• **WHAT IS EXPECTED**: Out of the material that follows, write out exactly the lines from the line with "Br incorporated on" to the line with "Cd substituting for", both ends included, and no others.

• **SOURCE MATERIAL**:
{"compound": "half-Heusler SnNiZr", "system": "pair: Sn Zr", "method": "PET-OMATPES, in a cluster expansion on structures that the potential relaxed and DFT didn't", "remark": "or higher", "disordering temperature from a cluster expansion fitted to a machine-learning potential [K]": 4000, "onset temperature of the fully disordered phase (ML-potential cluster expansion) [K]": 4000}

Computed values

Within optB88-vdW, Ag incorporated on the Mg sublattice in rhombohedral magnesium zinc oxide Mg2Zn3O5 [R-3m] (1 in every 8 substituted) is found to have a calculated widest gap near the Fermi level of 0.903 eV and a calculated gap between filled and empty levels of 0.000 eV. Measurements on Zn0.6Mg0.4O (alloy, wurtzite, P63mc) find an optical gap of 4.35 eV (film, 298 K, approximate, excitonic absorption edge, barrier layers, optical transmittance).
monoclinic GeSi3 [Cm] was studied in LDA, where its calculated widest gap near the Fermi level equals 0.360 eV and its calculated gap between filled and empty levels equals 0.360 eV.
Within PBEsol, the neutral S vacancy (site 3 of 3) in monoclinic Zn5S3Se2 [Cm] (supercell size: 30 atoms) is found to have a calculated widest gap near the Fermi level of 1.337 eV and a calculated gap between filled and empty levels of 1.337 eV.
orthorhombic HZO (HfZrO4) [Pmmn] was studied in HSE06, where its calculated widest gap near the Fermi level equals 5.831 eV and its calculated gap between filled and empty levels equals 5.831 eV.
The neutral Te vacancy (site 3 of 4) in trigonal tungsten molybdenum telluride WMoTe4 [P-3m1] (supercell size: 36 atoms) was studied in HSE06@PBE, where its calculated widest gap near the Fermi level equals 0.825 eV and its calculated gap between filled and empty levels equals 0.825 eV.
Within HSE06, neutral Ca on the Ba site in cubic barium calcium hydride Ba3CaH8 [Pm-3m] (supercell size: 48 atoms) is found to have a calculated widest gap near the Fermi level of 1.510 eV and a calculated gap between filled and empty levels of 1.510 eV.
Within PBEsol, GaAl2P3 [P1] is found to have a calculated widest gap near the Fermi level of 1.627 eV and a calculated gap between filled and empty levels of 1.627 eV.
Br incorporated on the Te sublattice in a sheet of Sb2Se2Te (biaxial ε∥ = +1.5%, doping level 1 in 7) was studied in HSEsol, where its calculated widest gap near the Fermi level equals 0.710 eV, its calculated gap between filled and empty levels equals 0.000 eV, its net spin moment of the cell equals 1 μB and its largest spin moment on one atom equals 0.030 μB.
2H-tungsten disulfide was studied in HSE06@PBE, where its calculated widest gap near the Fermi level equals 1.497 eV and its calculated gap between filled and empty levels equals 1.497 eV. Experiment gives it a band gap of 1.4 eV (layered van der Waals crystal, 300 K, ionic liquid-gated ambipolar transistor transfer curves).
Within PBE+D3(BJ), tetragonal copper gallium aluminum sulfide Cu2GaAlS4 [I-4] is found to have a calculated widest gap near the Fermi level of 1.076 eV and a calculated gap between filled and empty levels of 1.076 eV.
Within HSE06@PBE, neutral H at an interstitial site in tetragonal zinc sulfide (ZnS) [P42/mnm] (supercell size: 32 atoms) is found to have a calculated widest gap near the Fermi level of 1.567 eV, a calculated gap between filled and empty levels of 1.311 eV, a net spin moment of the cell of 1 μB and a largest spin moment on one atom of 0.209 μB. As measured, undoped ZnS (cubic, F-43m) has a band gap of 3.8 eV (single crystal).
Cd substituting for In in InGaO3 [R3c] (12.5% Cd) was studied in PBEsol, where its calculated widest gap near the Fermi level equals 1.520 eV and its calculated gap between filled and empty levels equals 0.000 eV. As measured, undoped InGaO3 (β-Ga2O3 type, C2/m) has a band gap of 3.3 eV (approximate).
Within PBE+D3(BJ), GeP [C2/m] is found to have a calculated widest gap near the Fermi level of 0.304 eV and a calculated gap between filled and empty levels of 0.304 eV. In experiments on it, the band gap is 0.9 eV.
An ultrathin sheet of titanium disulfide (TiS2) was studied in HSE06, where its calculated widest gap near the Fermi level equals 0.496 eV and its calculated gap between filled and empty levels equals 0.496 eV.
trigonal tungsten molybdenum sulfide WMoS4 [P-3m1] was studied in r2SCAN, where its calculated widest gap near the Fermi level equals 0.894 eV and its calculated gap between filled and empty levels equals 0.894 eV. Experimentally, WMoS4 (alloy, P63/mmc) has a band gap of 1.4 eV (photoluminescence at ambient conditions).
A neutral H interstitial in BiF5 [I4/m] (24-atom cell) was studied in revPBE+D3(BJ), where its calculated widest gap near the Fermi level equals 3.660 eV and its calculated gap between filled and empty levels equals 0.000 eV.
A neutral Ga vacancy in GaAlN2 [P3m1] (36-atom cell) was studied in PBE (remark: doubtful: the moment doesn't fit the electron count, so bands are partly filled on this k-mesh), where its calculated widest gap near the Fermi level equals 1.983 eV and its calculated gap between filled and empty levels equals 0.000 eV.
Within r2SCAN, the neutral Te vacancy (next to 1 Cd, 2 Mg and 1 Zn) in monoclinic magnesium cadmium zinc telluride Mg2CdZnTe4 [Cm] (supercell size: 32 atoms) is found to have a calculated widest gap near the Fermi level of 1.742 eV and a calculated gap between filled and empty levels of 1.742 eV.
Fe incorporated on the Zr sublattice in cubic barium zirconate (1 in every 8 substituted) was studied in r2SCAN+rVV10, where its calculated widest gap near the Fermi level equals 0.874 eV and its calculated gap between filled and empty levels equals 0.000 eV. As measured, undoped BaZrO3 (cubic perovskite, Pm-3m) has a band gap of 5.3 eV.
Within HSE06@PBE, trigonal lanthanum yttrium oxide (LaYO3) [P3m1] (remark: doubtful) is found to have a calculated widest gap near the Fermi level of 5.578 eV and a calculated gap between filled and empty levels of 5.578 eV.
Within r2SCANh, neutral Cu at an interstitial site in trigonal lead tin iodide Pb2SnI6 [P-3m1] (supercell size: 36 atoms) is found to have a calculated widest gap near the Fermi level of 2.173 eV and a calculated gap between filled and empty levels of 0.000 eV.
Sb substituting for Si in Ge3Si [R3m] (1 in 7) was studied in GFN1-xTB (tight binding), where its calculated widest gap near the Fermi level equals 0.307 eV and its calculated gap between filled and empty levels equals 0.000 eV.
orthorhombic beryllium zinc oxide Be3ZnO4 [Amm2] was studied in MS2, where its calculated widest gap near the Fermi level equals 3.675 eV and its calculated gap between filled and empty levels equals 3.675 eV.
Cu incorporated on the Ni sublattice in orthorhombic manganese nickel fluoride MnNiF4 [Cmmm] (1 in every 4 substituted) was studied in r2SCAN (remark: doubtful), where its calculated widest gap near the Fermi level equals 1.440 eV.
Within PBEsol, a neutral O interstitial in monoclinic magnesium zinc tungsten oxide MgZnW2O8 [P2] (supercell size: 24 atoms) is found to have a calculated widest gap near the Fermi level of 2.606 eV and a calculated gap between filled and empty levels of 2.606 eV.
Within HSE03, Sb incorporated on the Si sublattice in rhombohedral TiSiC2 [R3m] (1 in every 7 substituted) is found to have a calculated widest gap near the Fermi level of 1.744 eV and a calculated gap between filled and empty levels of 0.000 eV.
Within r2SCAN, a neutral C vacancy in Sn3SiC4 [P-43m] (32-atom cell) is found to have a calculated widest gap near the Fermi level of 1.170 eV and a calculated gap between filled and empty levels of 0.000 eV.
Within PBEsol, In substituting for Mg in MgZrN2 [R-3m] (1 in 7) is found to have a calculated widest gap near the Fermi level of 1.190 eV and a calculated gap between filled and empty levels of 0.000 eV.
zircon-type BTaO4 was studied in HSE06@PBE, where its calculated widest gap near the Fermi level equals 5.611 eV and its calculated gap between filled and empty levels equals 5.611 eV.
Within LDA, orthorhombic magnesium zinc oxide Mg7ZnO8 [Cmmm] is found to have a calculated widest gap near the Fermi level of 3.720 eV and a calculated gap between filled and empty levels of 3.720 eV.
In incorporated on the Ti sublattice in rhombohedral barium titanate (doped with 25% indium) was studied in HSE06, where its calculated widest gap near the Fermi level equals 4.146 eV and its calculated gap between filled and empty levels equals 0.000 eV. When undoped BaTiO3 (perovskite, P4mm) is measured, the band gap is 3.3 eV (approximate).
triclinic Sb4SeTe5 [P-1] was studied in PBE0, where its calculated widest gap near the Fermi level equals 0.964 eV and its calculated gap between filled and empty levels equals 0.964 eV.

• **REPLY TO THE EXERCISE**:
Br incorporated on the Te sublattice in a sheet of Sb2Se2Te (biaxial ε∥ = +1.5%, doping level 1 in 7) was studied in HSEsol, where its calculated widest gap near the Fermi level equals 0.710 eV, its calculated gap between filled and empty levels equals 0.000 eV, its net spin moment of the cell equals 1 μB and its largest spin moment on one atom equals 0.030 μB.
2H-tungsten disulfide was studied in HSE06@PBE, where its calculated widest gap near the Fermi level equals 1.497 eV and its calculated gap between filled and empty levels equals 1.497 eV. Experiment gives it a band gap of 1.4 eV (layered van der Waals crystal, 300 K, ionic liquid-gated ambipolar transistor transfer curves).
Within PBE+D3(BJ), tetragonal copper gallium aluminum sulfide Cu2GaAlS4 [I-4] is found to have a calculated widest gap near the Fermi level of 1.076 eV and a calculated gap between filled and empty levels of 1.076 eV.
Within HSE06@PBE, neutral H at an interstitial site in tetragonal zinc sulfide (ZnS) [P42/mnm] (supercell size: 32 atoms) is found to have a calculated widest gap near the Fermi level of 1.567 eV, a calculated gap between filled and empty levels of 1.311 eV, a net spin moment of the cell of 1 μB and a largest spin moment on one atom of 0.209 μB. As measured, undoped ZnS (cubic, F-43m) has a band gap of 3.8 eV (single crystal).
Cd substituting for In in InGaO3 [R3c] (12.5% Cd) was studied in PBEsol, where its calculated widest gap near the Fermi level equals 1.520 eV and its calculated gap between filled and empty levels equals 0.000 eV. As measured, undoped InGaO3 (β-Ga2O3 type, C2/m) has a band gap of 3.3 eV (approximate).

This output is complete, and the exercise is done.